Richard Jackson flies a plane into a painting

Posted filed underAbstract Art, Events, Installations, Shows, USA.

“Accidents in Abstract Painting” was quite an event. On January 22, 2012 Richard Jackson flew and crashed a large paint-filled, radio-controlled, military model plane into a nineteen-foot painting. On view at the Armory Center for the Arts in Pasadena, CA is an installation and documentation of the debris from the plane crash.

Also on view is The War Room (2006-07) a large scale installation with ducks dressed as generals and showing the absurdity of combat during the war in Iraq and the George W. Bush regime.

Richard Jackson: Accidents in Abstract Painting

Sent in by our new Youtube buddy Brartook

Here’s a longer video of the plane crash:

Wikipedia: Richard Jackson is an American contemporary artist born in 1939 in Sacramento. He now lives in Los Angeles, California.

He studied Art and Engineering at Sacramento State College from 1959–1961 and taught Sculpture and New Forms at UCLA Los Angeles 1989 – 1994.

Since the 1970s Jackson has developed in his work an interrogation of painting that combines conceptual procedures, humour and extreme disorder. He expands the activity of painting, abandons its traditional instruments for machines, vehicles and everyday objects. For this reason he has been referred to as a neo-dadaist.

Jackson has brought the material dimensions of painting to extremes. “Big Ideas” from 1981 consisted of hundreds of painted canvases stacked into a sphere of 5 meters in diameter. His exhibition, The Maid’s Room / The Dining Room (2007) is a tribute to Marcel Duchamp’s last major work: Etant donnés.

In 1999 he exhibited at the 48th Venice Biennale.

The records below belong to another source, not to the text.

## amorphous Ir77Bi15Al8 oxynitride with 43% N
ML-r2SCAN with HSE06's shift results
remark: a learned potential made the glass; this method failed a lab check
n(633 nm): 2.416

## Al0.6N0.12O0.06H0.22 glass (2.539 g/cm3)
ML-r2SCAN with HSE06's shift results
remark: a learned potential made the glass; this method failed a lab check
n(633 nm): 3.07

## Al0.47Si0.29Hf0.24O1.765 glass
ML-r2SCAN with HSE06's shift results
remark: a learned potential made the glass; this method failed a lab check
n(633 nm): 1.726

## amorphous Si96Al4 oxide
ML-r2SCAN with HSE06's shift results
remark: a learned potential made the glass; this method failed a lab check
n(633 nm): 1.470

## Si0.94W0.06O2.06 glass
ML-r2SCAN with HSE06's shift results
remark: a learned potential made the glass; this method failed a lab check
n(633 nm): 1.500

## Sr0.68Si0.32O1.32 glass
ML-r2SCAN with HSE06's shift results
remark: a learned potential made the glass; this method failed a lab check
n(633 nm): 1.719

## amorphous Si96Sr4 oxide
ML-r2SCAN with HSE06's shift results
remark: a learned potential made the glass; this method failed a lab check
n(633 nm): 1.478

## glassy Si0.8Na0.16Ti0.04Ox
ML-r2SCAN with HSE06's shift results
remark: a learned potential made the glass; this method failed a lab check
n(633 nm): 1.503

## amorphous Sb45Zn38Ga17 oxide
ML-r2SCAN with HSE06's shift results
remark: a learned potential made the glass; this method failed a lab check
n(633 nm): 2.025

## Al0.49Si0.22Mg0.15K0.14O1.395 glass
ML-r2SCAN with HSE06's shift results
remark: a learned potential made the glass; this method failed a lab check
n(633 nm): 1.562

## Si0.68Al0.18B0.14O1.84 glass
ML-r2SCAN with HSE06's shift results
remark: a learned potential made the glass; this method failed a lab check
n(633 nm): 1.479

## Nb0.51Ti0.38Sr0.11O2.145 glass
ML-r2SCAN with HSE06's shift results
remark: a learned potential made the glass; this method failed a lab check
n(633 nm): 2.220

## aluminum hafnium oxynitride glass (Hf/(Al+Hf) = 0.09, N/(N+O) = 0.47)
ML-r2SCAN with HSE06's shift results
remark: a learned potential made the glass; this method failed a lab check
n(633 nm): 1.941

## aluminum silicon hafnium oxynitride glass (Si/(Al+Si+Hf) = 0.33, Hf/(Al+Si+Hf) = 0.14, N/(N+O) = 0.13)
ML-r2SCAN with HSE06's shift results
remark: a learned potential made the glass; this method failed a lab check
n(633 nm): 1.751

## Sn0.47Bi0.33Ta0.2O1.935 glass
ML-r2SCAN with HSE06's shift results
remark: a learned potential made the glass; this method failed a lab check
n(633 nm): 2.175

## glassy Zn0.58Al0.33Ga0.09Ox
ML-r2SCAN with HSE06's shift results
remark: a learned potential made the glass; this method failed a lab check
n(633 nm): 1.846

## Ga0.6Zr0.4O1.7 glass
ML-r2SCAN with HSE06's shift results
remark: a learned potential made the glass; this method failed a lab check
n(633 nm): 2.008

## silicon scandium lanthanum zirconium oxynitride glass (Sc/(Si+Sc+La+Zr) = 0.35, La/(Si+Sc+La+Zr) = 0.18, Zr/(Si+Sc+La+Zr) = 0.08, N/(N+O) = 0.37)
ML-r2SCAN with HSE06's shift results
remark: a learned potential made the glass; this method failed a lab check
n(633 nm): 2.104

## amorphous B91Y9 oxide
ML-r2SCAN with HSE06's shift results
remark: a learned potential made the glass; this method failed a lab check
n(633 nm): 1.549

## Si0.42Zn0.31In0.22Al0.05O1.555 glass
ML-r2SCAN with HSE06's shift results
remark: a learned potential made the glass; this method failed a lab check
n(633 nm): 1.745

## amorphous Y38Si32La30 oxide
ML-r2SCAN with HSE06's shift results
remark: a learned potential made the glass; this method failed a lab check
n(633 nm): 1.875

## aluminum tantalum oxynitride glass (Ta/(Al+Ta) = 0.39, N/(N+O) = 0.33)
ML-r2SCAN with HSE06's shift results
remark: a learned potential made the glass; this method failed a lab check
n(633 nm): 2.094

## silicon phosphorus boron oxynitride glass (P/(Si+P+B) = 0.16, B/(Si+P+B) = 0.15, N/(N+O) = 0.73)
ML-r2SCAN with HSE06's shift results
remark: a learned potential made the glass; this method failed a lab check
n(633 nm): 1.898

## tungsten lanthanum oxynitride glass (La/(W+La) = 0.08, N/(N+O) = 0.41)
ML-r2SCAN with HSE06's shift results
remark: a learned potential made the glass; this method failed a lab check
n(633 nm): 2.402

## Al0.56La0.27Hf0.17O1.585 glass
ML-r2SCAN with HSE06's shift results
remark: a learned potential made the glass; this method failed a lab check
n(633 nm): 1.864

## Si0.65Sn0.24Ca0.11O1.89 glass
ML-r2SCAN with HSE06's shift results
remark: a learned potential made the glass; this method failed a lab check
n(633 nm): 1.626

## hafnium silicon aluminum oxynitride glass (Si/(Hf+Si+Al) = 0.25, Al/(Hf+Si+Al) = 0.13, N/(N+O) = 0.37)
ML-r2SCAN with HSE06's shift results
remark: a learned potential made the glass; this method failed a lab check
n(633 nm): 2.160

## amorphous Si66Zr22Al12 oxynitride with 85% N
ML-r2SCAN with HSE06's shift results
remark: a learned potential made the glass; this method failed a lab check
n(633 nm): 2.194

## amorphous As70In19Hf11 oxide
ML-r2SCAN with HSE06's shift results
remark: a learned potential made the glass; this method failed a lab check
n(633 nm): 1.842

## amorphous Al oxynitride with 37% N
ML-r2SCAN with HSE06's shift results
remark: a learned potential made the glass; this method failed a lab check
n(633 nm): 1.837

## Si0.47Ge0.39Al0.14O1.93 glass
ML-r2SCAN with HSE06's shift results
remark: a learned potential made the glass; this method failed a lab check
n(633 nm): 1.542

## amorphous Hf33La31Y25Ti11 oxide
ML-r2SCAN with HSE06's shift results
remark: a learned potential made the glass; this method failed a lab check
n(633 nm): 2.069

compound & space group & method & predicted band gap [eV] \\
\hline
Mg2InGa2AlS8 & P-4 & ML-HSE06+D3 & 3.59 \\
Values estimated by a neural network for known or invented materials:

Task: estimate the ML-PBE0, of the electrons alone, at long wavelengths result for Sr2Sn7O16 [#148].
Answer: birefringence 0.036

Task: estimate the ML-HSE06 hybrid DFT result for La2MnCrO6 [#2].
Answer: birefringence 0.085

Task: estimate the ML-r2SCAN meta-GGA result for half-Heusler ThNiSn.
Answer: birefringence 0.001

Task: estimate the ML-HSE06 hybrid DFT result for SrHg2S3 [#164].
Answer: birefringence 0.250

Q: What does ML-r2SCANh, of the electrons alone, at long wavelengths give for NaTeOF3 [#36]?
A: The birefringence is 0.102.

Q: What does ML-r2SCAN meta-GGA give for Ca6PN2Br3 [C2/m]?
A: The birefringence is 0.055.

Task: estimate the ML-r2SCAN and r2SCAN+rVV10 result for MgZnSn2As4 [I-4].
Answer: birefringence 0.035

Q: What does ML-r2SCAN and r2SCAN+rVV10 give for AuOF [#62]?
A: The birefringence is 0.496.

Q: What does ML-HSE06 hybrid DFT give for C3H3AgN2 [#61]?
A: The birefringence is 0.103.

Task: estimate the ML-r2SCAN, of the electrons alone, at long wavelengths result for Cd3BeO4 [#139].
Answer: birefringence 0.029

Task: estimate the ML-r2SCAN, of the electrons alone, at long wavelengths result for Fe2AlIrO6 [#58].
Answer: birefringence 0.262

Q: What does ML-r2SCAN, of the electrons alone, at long wavelengths give for Sr3CaN2F2 [#8]?
A: The birefringence is 0.155.

Q: What does ML-r2SCAN+U and HSE06 give for K5NaCe2(SO4)6 [C2/m]?
A: The birefringence is 0.028.

Task: estimate the ML-r2SCAN and r2SCAN+rVV10 result for Ca3B2As4 [Pnnm].
Answer: birefringence 0.418

Q: What does ML-HSE06 hybrid DFT give for lanthanum niobate [#15]?
A: The birefringence is 0.096.

Task: estimate the ML-HSE06 hybrid DFT result for Na2SnBr6 [#128].
Answer: birefringence 0.018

According to ML-r²SCAN, Ca2Ga4MgNi3 [P-4m2, no. 115] has an absorption of a small sphere in water (700 to 1350 nm) of 4.3 μm²/μm³.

ML-DFT (r2SCAN) gives Ge$_{2}$VAl [P4/mmm] a worst-axis resistivity scaling figure of merit ρ$_{0}$ × λ of 21.7 ×10⁻¹⁶ Ω m². ML-DFT (r2SCAN) gives VCr2AgN [No. 123] a worst-axis resistivity scaling figure of merit ρ$_{0}$ × λ of 29.7 ×10⁻¹⁶ Ω m². ML-DFT (r2SCAN) gives Y3Al5SnPt2 [Pmm2] a worst-axis resistivity scaling figure of merit ρ$_{0}$ × λ of 48.1 ×10⁻¹⁶ Ω m². ML-DFT (r2SCAN) gives PdZn$_{2}$Mn$_{2}$ [P$\bar{1}$] a worst-axis resistivity scaling figure of merit ρ$_{0}$ × λ of 28.0 ×10⁻¹⁶ Ω m². ML-DFT (r2SCAN) predicts that HfFeGe$_{2}$ [Pmn2$_{1}$] has a worst-axis resistivity scaling figure of merit ρ$_{0}$ × λ of 48.7 ×10⁻¹⁶ Ω m². ML-DFT (r2SCAN) predicts that Mg2PtPd8 [Immm] has a worst-axis resistivity scaling figure of merit ρ$_{0}$ × λ of 19.9 ×10⁻¹⁶ Ω m². ML-DFT (r2SCAN) gives ZrCoAs [Pnma] a worst-axis resistivity scaling figure of merit ρ$_{0}$ × λ of 162 ×10⁻¹⁶ Ω m². ML-DFT (r2SCAN) predicts that Sr$_{6}$CuGa [Amm2] has a worst-axis resistivity scaling figure of merit ρ$_{0}$ × λ of 52 ×10⁻¹⁶ Ω m². ML-DFT (r2SCAN) gives ZrNiSi [Cmcm] a worst-axis resistivity scaling figure of merit ρ$_{0}$ × λ of 41.6 ×10⁻¹⁶ Ω m². ML-DFT (r2SCAN) gives YHfAlAg [R$\bar{3}$m] a worst-axis resistivity scaling figure of merit ρ$_{0}$ × λ of 31.5 ×10⁻¹⁶ Ω m². ML-DFT (r2SCAN) predicts that Ba$_{3}$InFe$_{2}$O$_{9}$ [P$\bar{3}$m1] has a worst-axis resistivity scaling figure of merit ρ$_{0}$ × λ of 57 ×10⁻¹⁶ Ω m². ML-r²SCAN+rVV10 gives Y7MnS6 [I4/mmm] a worst-axis resistivity scaling figure of merit ρ$_{0}$ × λ of 46.1 ×10⁻¹⁶ Ω m². ML-DFT (r2SCAN) gives Hf$_{4}$Pt [I4$_{1}$/amd] a worst-axis resistivity scaling figure of merit ρ$_{0}$ × λ of 23.8 ×10⁻¹⁶ Ω m². ML-DFT (r2SCAN) predicts that Ba$_{2}$TaPd$_{9}$ [P6$_{3}$/mmc] has a worst-axis resistivity scaling figure of merit ρ$_{0}$ × λ of 49.5 ×10⁻¹⁶ Ω m². ML-DFT (r2SCAN) gives ZrSn$_{2}$ [Fddd] a worst-axis resistivity scaling figure of merit ρ$_{0}$ × λ of 19.2 ×10⁻¹⁶ Ω m². ML-r²SCAN+rVV10 predicts that Ag2Te3Se4 [C2/c] has a worst-axis resistivity scaling figure of merit ρ$_{0}$ × λ of 95 ×10⁻¹⁶ Ω m².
Approximate values from a learned model for known or invented materials (not first-principles results):

Calculations on Li2HfF6 (space group P-62m) with ML-r²SCAN yield a hole mass of 6.6 m_e.
Calculations on IrAsTe (space group #109) with ML-r²SCAN yield an estimated band gap of 0.60 eV.
Calculations on amorphous Sb79La21 oxide with ML-r2SCAN+rVV10 (remark: a learned potential made the glass) yield a density of 5.86 g/cm³.
With an ML model of a dielectric-dependent hybrid+SOC, we obtain for La0.5Y0.5ScO3/KNb0.5Sb0.5O3 on KTaO3(001) (remark: this method failed a lab check) an electron barrier from the first layer into the second of -2.10 eV.
With ML-r2SCAN+rVV10, we obtain for a-Sb$_{26}$Se$_{54}$Te$_{20}$ (remark: a learned potential made the glass) a formation energy of -0.07 eV/atom.
Calculations on the indium vacancy (V$_{In}$) in LiIn$_{4}$AlS$_{8}$ (space group #216) with ML-r2SCAN+rVV10 with HSE06 band edges (remark: further charges may be stable) yield a transition level above valence band (0/-1) of 1.13 eV.
Calculations on Fr$_{4}$As$_{2}$O$_{3}$(SO$_{4}$)$_{4}$ (space group #2) with ML-r²SCAN yield an estimated band gap of 4.60 eV.
With ML-r2SCAN+U, we obtain for Ba$_{2}$Co(BiO$_{3}$)$_{2}$ (space group #12) a hole mass of 3.9 m_e.
With ML-r²SCAN, we obtain for BaCa$_{3}$Cu (space group #14) a plasma frequency of 1.78 eV.
Calculations on the oxygen vacancy (V$_{O}$) in Ba$_{5}$Ac$_{12}$Tb$_{8}$Ag$_{10}$O$_{40}$ (space group #45) with ML-DD-RSH-CAM (remark: further charges may be stable; 4f levels left out) yield a transition level above valence band (+1/0) of 2.87 eV.
Calculations on silver(001) bonded to calcium molybdate (112) with ML-r2SCAN+rVV10 with HSE06 band edges yield an electron barrier of 0.63 eV.
With ML-r²SCAN, we obtain for amorphous Si81B12Al7 oxynitride with 65% N (remark: a learned potential made the glass) a static dielectric constant of 6.90.
With ML-r²SCAN, we obtain for the Co$_{3}$Ni$_{2}$BeSn$_{3}$ (11$\bar{2}$0) surface (space group #193) a work function of 4.55 eV.
Calculations on the In$_{4}$SnO$_{8}$ (71$\bar{1}$) surface (space group #12) (from the bulk band edges) with ML-HSE06 yield an ionization potential of 7.98 eV.
Calculations on SrZnCuO$_{3}$ (space group #12) (T/K = 300) with ML-r²SCAN yield an isotopically pure lattice thermal conductivity of 5.5 W/(m K).
Calculations on the BaCu$_{2}$S$_{2}$ (100) surface (space group #141) (from the bulk band edges) with ML-r2SCAN+rVV10 yield an ionization potential of 4.28 eV.
With ML-r²SCAN, we obtain for the CaCu$_{9}$Si$_{2}$ (001) surface (space group #141) a work function of 3.79 eV.
With ML-r²SCAN, we obtain for Ca$_{4}$Ta$_{4}$AlIr$_{3}$O$_{24}$ (space group #149) a mean electron mass of 9.1 electron masses.
Calculations on amorphous Sn64Ge22Zn14 oxide with ML-r2SCAN+rVV10 (remark: a learned potential made the glass) yield a Young's modulus of 111 GPa.
With ML-r2SCAN+rVV10, we obtain for monolayer PtSe2 on Rh(111) a unrelaxed work of separation of 1.84 J/m².
Calculations on SbTeAsSeCl$_{2}$ (space group #59) with ML-r2SCAN+rVV10 yield a shear modulus of 11.1 GPa.
With ML-r²SCAN, we obtain for Zr6Bi2ON (space group I4/mmm) an energy of formation of -1.09 eV per atom.
Calculations on Zn$_{24}$Al$_{23}$AsO$_{24}$N$_{24}$ (space group #8) with ML-HSE06 yield an estimated band gap of 2.67 eV.
Calculations on Na2AlBO4 (space group I-4) with ML-r2SCAN+U (remark: without LO-TO splitting) yield a top optical phonon of 995 cm⁻¹.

* Pm-3m BaMoO3(100) on Fm-3m SnF3(100): ML-r2SCAN+rVV10 with HSE06 band edges (remark: this method failed a lab check) E_c − E_F at the interface 0.85 eV
* Be3O2S (P3m1): ML-HSE06 with spin-orbit coupling estimated bandgap 5.09 eV
* orthorhombic Ba6MgZn2Se3S6 (Pnma): ML-PBEsol estimated bandgap 1.91 eV
* monoclinic HfTc2O6 (C2/m): ML-r2SCAN isotopically pure average lattice thermal conductivity at 300 K (r2SCAN, BTE) 18.4 W/mK
* triclinic AgBi3O2(PO4)2 (P1), point defect C_O: ML-r2SCAN with HSE06 band edges (remark: further charges may be stable) (0/-) defect level above the top of the valence band 1.53 eV
* orthorhombic Zr4TiNi5MoPt (Imm2): ML-r2SCAN shear modulus of elasticity 59 GPa
* tetragonal KGdO2 (I-42d): ML-r2SCAN+U shear modulus of elasticity 14.6 GPa
* melt-quenched amorphous Ti0.66La0.34O0.663N0.778: ML-r2SCAN+rVV10 (remark: a learned potential made the glass) mass density (ρ) 5.05 g/cm3
* orthorhombic La2RhSn6 (Amm2), (0 0 1) facet: ML-r2SCAN work function 4.15 eV
* monoclinic RuCo (P21/m), (2 0 -1) facet: ML-r2SCAN work function 4.90 eV
* Ti3CoNi2 (I-4m2): ML-r2SCAN plasma frequency 3.29 eV
* Na3HgPt4O12 (R3), neutral O vacancy, O-rich: ML-r2SCAN formation energy 0.56 eV
* Ca3CuO4 (R-3c), (0001) surface: ML-r2SCAN ionization potential 4.02 eV
* magnesium bromide (0001) contacted by cadmium(0001): ML-r2SCAN+rVV10 with HSE06 band edges (remark: this method failed a lab check) E_c − E_F at the interface 1.26 eV
* Pt5Rh3 (Pmm2): ML-r2SCAN plasma frequency 6.46 eV
* tetragonal Ca5Ti3Al3Ag4Ir6 (P4/mmm): ML-r2SCAN plasma frequency 2.88 eV
* melt-quenched amorphous (SiO2)0.326(WO3)0.316(ZnO)0.305(Al2O3)0.053: ML-r2SCAN+rVV10 (remark: a learned potential made the glass) modulus of elasticity in tension 52.0 GPa
* gallium phosphide (110) on hafnium trisulfide (001): ML-r2SCAN+rVV10 with HSE06 band edges ΔE_v (film relative to the substrate) 0.98 eV
* amorphous Ba54Si28Y18 oxide: ML-r2SCAN with HSE06's shift (remark: a learned potential made the glass; this method failed a lab check) estimated Tauc gap energy E_T 5.12 eV
* RbHoO2(0001)/germanium(110), lattice match 2: ML-r2SCAN+rVV10 (remark: this method failed a lab check) ideal work of separation 0.41 J/m²
* triclinic Ag2HgSiSe4 (P-1), Hg vacancy diffusion, ion charge: 1, path: the easiest: ML-r2SCAN on a learned potential's paths barrier height for migration 0.63 eV
* SmSnAs2P (P21), temperature: 300: ML-r2SCAN isotopically pure average lattice thermal conductivity at 300 K (r2SCAN, BTE) 3.7 W/mK
* monoclinic Ba2Y2GeMoO10 (P2), (0 2 3) facet, from the bulk band edges: ML-HSE06 ionization potential 6.78 eV
* orthorhombic Sr2MnGaO5 (Pnnn), Ga/Mn site exchange, charge: 0: ML-r2SCAN+U swap energy ΔE_swap for two nearby atoms 1.19 eV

{"formula": "Ga3PdCa4", "sg": "Pmm2", "case": "neutral V_Ca center, Ca-rich", "xc": "ML-r²SCAN", "formation enthalpy [eV]": 2.04}
{"formula": "Ir5Ti", "sg": "P6322", "case": "neutral V_Ti center, Ti-rich", "xc": "ML-r²SCAN", "formation enthalpy [eV]": 4.72}
{"formula": "Ir4SrGe2", "sg": "P4/mmm", "case": "neutral V_Sr center, Sr-rich", "xc": "ML-r²SCAN", "formation enthalpy [eV]": 3.57}
{"formula": "CuSi2", "sg": "Fm-3m", "case": "neutral V_Cu center, Cu-rich", "xc": "ML-r²SCAN", "formation enthalpy [eV]": 0.52}
{"formula": "CrFeMgO4", "sg": "Imma", "case": "neutral V_O center, O-rich", "xc": "ML-r2SCAN+U", "formation enthalpy [eV]": 5.20}
{"formula": "In2MgGeN4", "sg": "Pmn21", "case": "neutral V_N center, N-rich", "xc": "ML-r²SCAN", "formation enthalpy [eV]": 2.03}
{"formula": "HgS", "sg": "Fm-3m", "case": "neutral V_Hg center, Hg-rich", "xc": "ML-r2SCAN+rVV10", "formation enthalpy [eV]": 1.26}
{"formula": "Sr2(SeO4)2·H2O", "sg": "P3121", "case": "neutral Se vacancy, Se-rich", "xc": "ML-r²SCAN", "formation enthalpy [eV]": 5.69}
{"formula": "Pr3P6Sn5", "sg": "Pmmn", "case": "neutral V_Pr center, Pr-rich", "xc": "ML-r²SCAN", "formation enthalpy [eV]": 4.90}
{"formula": "AuPd3", "sg": "Pm-3m", "case": "neutral V_Pd center, Pd-rich", "xc": "ML-r²SCAN", "formation enthalpy [eV]": 0.98}
{"formula": "Ni3Co5AlScPrLa", "sg": "Pmn21", "case": "neutral V_Sc center, Sc-rich", "xc": "ML-r²SCAN", "formation enthalpy [eV]": 2.78}
{"formula": "Sc7Si2Te2", "sg": "Imm2", "case": "neutral V_Te center, Te-rich", "xc": "ML-r2SCAN+rVV10", "formation enthalpy [eV]": 3.96}
{"formula": "Cr3Bi2O8", "sg": "P63mc", "case": "neutral V_Bi center, Bi-rich", "xc": "ML-r2SCAN+U", "formation enthalpy [eV]": 3.62}
{"formula": "Li2RuSnN", "sg": "R-3m", "case": "neutral N vacancy, N-rich", "xc": "ML-r²SCAN", "formation enthalpy [eV]": 2.22}
{"formula": "MnCu16Sr7O24", "sg": "P1", "case": "neutral V_Mn center, Mn-rich", "xc": "ML-r2SCAN+U", "formation enthalpy [eV]": 4.33}
{"formula": "IrBa2O4", "sg": "P1", "case": "neutral V_O center, O-rich", "xc": "ML-r²SCAN", "formation enthalpy [eV]": 2.97}
{"formula": "Al2CuSbO6", "sg": "I41/amd", "case": "neutral V_Al center, Al-rich", "xc": "ML-r²SCAN", "formation enthalpy [eV]": 7.12}
{"formula": "AgInS2", "sg": "I-42d", "case": "neutral Ag vacancy, Ag-rich", "xc": "ML-r2SCAN+rVV10", "formation enthalpy [eV]": 1.03}
{"formula": "DyHfSi", "sg": "P4/nmm", "case": "neutral Hf vacancy, Hf-rich", "xc": "ML-r²SCAN", "formation enthalpy [eV]": 2.82}
{"formula": "Ni3Pb", "sg": "F-43m", "case": "neutral V_Pb center, Pb-rich", "xc": "ML-r²SCAN", "formation enthalpy [eV]": 1.10}
{"formula": "Ag12Ga9Al13Y4", "sg": "Ama2", "case": "neutral V_Ga center, Ga-rich", "xc": "ML-r²SCAN", "formation enthalpy [eV]": 0.50}
{"formula": "Ta2ZrN", "sg": "P4/nmm", "case": "neutral V_N center, N-rich", "xc": "ML-r²SCAN", "formation enthalpy [eV]": 3.81}
{"formula": "SnGeBi8Te7S7", "sg": "R-3m", "case": "neutral V_Bi center, Bi-rich", "xc": "ML-r2SCAN+rVV10", "formation enthalpy [eV]": 1.34}
{"formula": "Tm3GaNd4Se8", "sg": "R-3m", "case": "neutral V_Nd center, Nd-rich", "xc": "ML-r2SCAN+rVV10", "formation enthalpy [eV]": 1.84}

Jackson’s recent solo exhibitions include,’The Little Girl’s Room’, David Kordansky Gallery, Los Angeles CA, (2011) and ‘Accidents in Abstract Painting’, The Armory Center for the Arts, Pasadena CA, (2012). The latter saw Jackson fly and crash a radio-controlled, model military plane with a fifteen-foot wingspan, filled with paint, into a twenty-foot wall that read “accidents in abstract painting.” The spectacle, was free and open to the public, it took place at Pasadena’s Arroyo Seco.